The product was named after kryptonite, the fictitious substance that can thwart the powerful comic-book hero Superman. The name is used under a limited trademark agreement with DC Comics dating back to 1983.
The Kryptonite u-lock was developed in 1972. In the early 1970s, in the US, the only proven method to secure one's bicycle was by the use of case hardened security chains with hexagonal links, but some cyclists were making the mistake of using inexpensive chains or cables that could be breached by thieves using commonly available tools. Indeed, local hardware stores would often sell inexpensive chain cut to length using simple bolt cutters. The first Kryptonite lock model was made of sheet metal cut and bent to shape, but the company soon went to the now universal circular cross section.
In an early test of the Kryptonite lock, a bicycle was locked to a signpost in Greenwich Village in New York City for thirty days. Thieves stripped the bicycle of every part that could be removed, but the lock resisted all attempts to break it. Ingersoll Rand acquired Kryptonite in 2001. In 2013 Ingersoll Rand's security products were placed in a spin-off company called Allegion.

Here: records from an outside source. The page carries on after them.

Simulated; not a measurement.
{"formula": "Tl2V5O13", "space_group": "I4mm", "property": "Bader charges", "method": {"name": "r²SCAN+U (U = 1 eV on V), with Bader's analysis of the density", "program": "our DFT code", "known_error": "In our tests on over 100 crystals, our DFT code's and VASP's mean charges of an element differed by 0.01 e in the median, and by about 0.3 e at most, in perchlorates, where our DFT code's match a calculation with all the electrons."}, "notes": ["Sites are numbered by element in the order of the structure's list, and are given only where an element's atoms differ by 0.05 e or more.", "A Bader charge is not an oxidation state: in a salt it's usually smaller, and in an alloy it also counts how the atoms share the space.", "Our own script averages the atoms' charges, and gives any maximum of the density on a bond between two like atoms of a non-metal or metalloid to those atoms.", "The values leave out spin–orbit coupling.", "The remaining notes are on the crystal's structure and ground state.", "r²SCAN+U can choose the wrong magnetic order, or give one to a crystal that really has none.", "A U can give moments to a compound with one d electron that really has none, as it does the metal SrVO₃, and VO₂, whose ions really pair."], "structure": {"cell": {"a": 7.782, "c": 10.732}, "sites": [["Tl", "4b", 0, 0.5, 0], ["V", "2a", 0, 0, 0.0905], ["V", "8c", 0.2222, 0.2222, 0.7508], ["O", "2a", 0, 0, 0.9411], ["O", "8c", 0.1685, 0.1685, 0.1397], ["O", "8c", 0.2158, 0.2158, 0.3863], ["O", "8d", 0.2719, 0, 0.7271]], "relaxed_in": "r²SCAN+U (U = 1 eV on V)", "starting_structure": "a calculated one from the Open Quantum Materials Database"}, "values": {"mean_charges_e": {"Tl": 0.89, "V": 2.26, "O": -1.01}, "charges_of_unlike_sites_e": {"V1": 2.17, "V2": 2.28, "O1": -0.89, "O2": -1.05, "O3": -0.86, "O4": -1.13}, "mean_basin_volumes_Å3": {"Tl": 29.0, "V": 7.7, "O": 16.8}}, "ground_state": {"method": "r²SCAN+U", "program": "our DFT code", "energy_above_hull_meV_per_atom": 9, "magnetic_order": "antiferromagnetic"}, "notes_on_the_results": {"notes": ["The basins leave out 3% of the cell, where the density is under 0.001 electrons per bohr³."]}, "run_times": {"this_property": ["Our DFT code, r²SCAN+U single point with Bader charges (40 atoms, 72 k-points, spin-polarised): 1.7 min on 16 vCPUs (Intel Xeon)."]}}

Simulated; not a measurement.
{"formula": "BaNiNp2S4", "space_group": "Cmcm", "property": "Mössbauer parameters", "of": {"nucleus": "237Np"}, "method": {"name": "r²SCAN", "program": "dft", "known_error": "In our tests its isomer shifts missed 6 measured ones by 6 mm/s on average, of a range of 92."}, "notes": ["The parameters are for atoms at rest. They are calculated with harder PAW data than usual. Velocities are for the γ ray of 59.54 keV. The coupling is eQVzz, for the ground level's tabulated quadrupole moment Q of +3886 mb (Stone, IAEA, INDC(NDS)-0833, 2021).", "The isomer shift is against NpAl₂, from the density at the nucleus by a straight line that is fitted to the measured shifts of 6 sites. So few sites, of which only one is in a metal, make the known error itself unsure. The one of Np(VI) was missed by 16 mm/s when it was left out of the fit. We haven't compared this nucleus's calculated couplings with measured ones.", "Spin–orbit coupling is left out, which can move the gradients at and beside Np. In our tests it moved some heavy elements' by next to nothing, and Bi's in Bi₂Se₃ by over half.", "The gradients are those of the magnetic state, whose order, uneven filling of the orbitals or slight distortion can give a site a gradient or an asymmetry that the structure's symmetry forbids.", "The remaining notes are on the crystal's structure and ground state.", "A partly filled 5f shell has several states in r²SCAN, and a calculation can end in one that is up to 0.1 eV per atom above the lowest, with another gap and another ranking of the magnetic orders. In our tests, r²SCAN's volumes for metals with moments on uranium, plutonium or americium ran from 6% too small to 15% too large.", "The ground state's moments on neptunium are the spins alone, without the orbital moments that spin–orbit coupling brings. The real moments on neptunium, and their order, may be quite different, and in many such metals they vanish.", "DFT can miss strong correlation in the 5f bands of neptunium, so the real states at the Fermi level may be quite different.", "r²SCAN can give a metal moments that are too large, or that the real one lacks, and can choose the wrong order."], "caution": "The crystal's structure or ground state is in some doubt; see the notes after the results.", "structure": {"cell": {"a": 4.015, "b": 13.592, "c": 13.648}, "sites": [["Ba", "4c", 0, 0.1011, 0.25], ["Ni", "4c", 0, 0.8366, 0.25], ["Np", "8f", 0, 0.3637, 0.0622], ["S", "4a", 0, 0, 0], ["S", "4c", 0, 0.4269, 0.25], ["S", "8f", 0, 0.268, 0.6203]], "relaxed_in": "r²SCAN", "starting_structure": "a calculated one from the Alexandria database"}, "values": {"sites": {"Np": {"isomer_shift_mm_per_s": 24, "quadrupole_coupling_mm_per_s": null}}}, "ground_state": {"method": "r²SCAN", "program": "dft", "energy_above_hull_meV_per_atom": 34, "magnetic_order": "ferromagnetic", "kind_of_order_is_decided_in_this_method": false}, "notes_on_the_results": {"notes": ["At Np the calculation gives a quadrupole coupling eQVzz of +9.25 mm/s, from Vzz = +4.73 at 88° to its shortest bond (to S) and η = 0.86, with Vzz in 10²¹ V/m².", "No quadrupole coupling is given as a value, since the f shell may be partly filled, and this calculation can't be relied on for which of its orbitals are filled.", "No hyperfine field is given, since at Np it usually comes mostly from the 5f electrons' orbital moment, which needs spin–orbit coupling.", "The remaining notes are on the crystal's structure and ground state.", "The magnetic order is undecided, since the lowest states are too close to rank with confidence.", "Spin–orbit coupling takes the ground state's density of states at the Fermi level from 0.12 to 0.14 per eV per atom."]}, "run_times": {"this_property": ["r²SCAN single point with electric field gradients, 2 runs (16 atoms, spin-polarised, 800 eV cutoff): 8.5 min (240 k-points) and 15 min (576 k-points) on 16 vCPUs (Intel Xeon)."]}}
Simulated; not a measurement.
{"formula": "BaSe2", "space_group": "C2/c", "property": "band gap under pressure", "method": {"name": "r²SCAN+rVV10, from cells of slightly less and more volume with the shape and atoms relaxed, at 0 K", "program": "dft", "known_error": "In our tests of r²SCAN on nine mostly stiff crystals without moments, the gap's dE/d ln V was on average 1.0 eV from the measured one and its dE/dP 7 meV per GPa, though a soft crystal's error per GPa can be many times that."}, "caution": "Some of these results are doubtful; see the notes after them.", "structure": {"cell": {"a": 9.775, "b": 4.915, "c": 9.314, "beta": 117.87}, "sites": [["Ba", "4e", 0, 0.1279, 0.25], ["Se", "8f", 0.1567, 0.3711, 0.0271]], "relaxed_in": "r²SCAN+rVV10", "starting_structure": "a measured one from the Crystallography Open Database"}, "values": {"gap_slope_with_pressure_meV_per_GPa": -28.3, "gap_slope_with_log_volume_eV": 0.97, "least_direct_gap_slope_with_log_volume_eV": 0.99, "hydrostatic_bulk_modulus_GPa": 34.3}, "ground_state": {"method": "r²SCAN+rVV10", "program": "dft", "energy_above_hull_meV_per_atom": 11, "band_gap_eV": 1.03, "magnetic_order": "none"}, "notes_on_the_results": {"notes": ["With 2% less and more volume (steps of 0.02 in ln V), and the shape and atoms relaxed, the pressure changes by +0.72 and −0.66 GPa, which is a bulk modulus of 34.3 GPa. Each 1% of volume changes a by 0.25%, b by 0.47% and c by 0.39%, and the angles too.", "The r²SCAN+rVV10 gap changes by −19 meV when squeezed and by +20 meV when stretched, so dE/d ln V is 0.97 eV and dE/dP is −28.3 meV per GPa.", "The least direct gap changes by −20 meV when squeezed and by +20 meV when stretched, so its dE/d ln V is 0.99 eV and its dE/dP is −28.7 meV per GPa.", "A slope of under 1 eV in the volume is within the method's error, so even its sign is unsure.", "The remaining notes are on the crystal's structure and ground state.", "At its size, the gap in r²SCAN+rVV10 is typically 20 to 40% too narrow, by our tests, and can be under half the real one."]}, "run_times": {"this_property": ["r²SCAN+rVV10 relaxation in a fixed cell, 7 runs (6 atoms, 240 k-points): from 6 s (1 step) to 15 s (4 steps) on 16 vCPUs (AMD EPYC), summing to 77 s.", "r²SCAN+rVV10 single point with band energies, 3 runs (6 atoms, bands at 55 k-points): from 11 s (64 k-points) to 12 s (60 k-points) on 4 vCPUs (AMD EPYC), summing to 35 s.", "Together these used 23 vCPU-minutes."]}}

Until 2004, Kryptonite locks used the tubular pin tumbler locking mechanism. In 2005, after it was demonstrated that the tubular pin tumbler locks used on Kryptonite locks could easily be opened with the shaft of an inexpensive Bic ballpoint pen of matching diameter, Kryptonite changed their locks from the tubular to a disc mechanism, preventing the use of cylindrically-shaped objects to defeat the locking system. After this problem became public, Kryptonite offered a free exchange program for all owners of locks with tubular mechanisms. Kryptonite launched a Messenger Collection in 2015, created with input from actual bicycle messengers in New York City.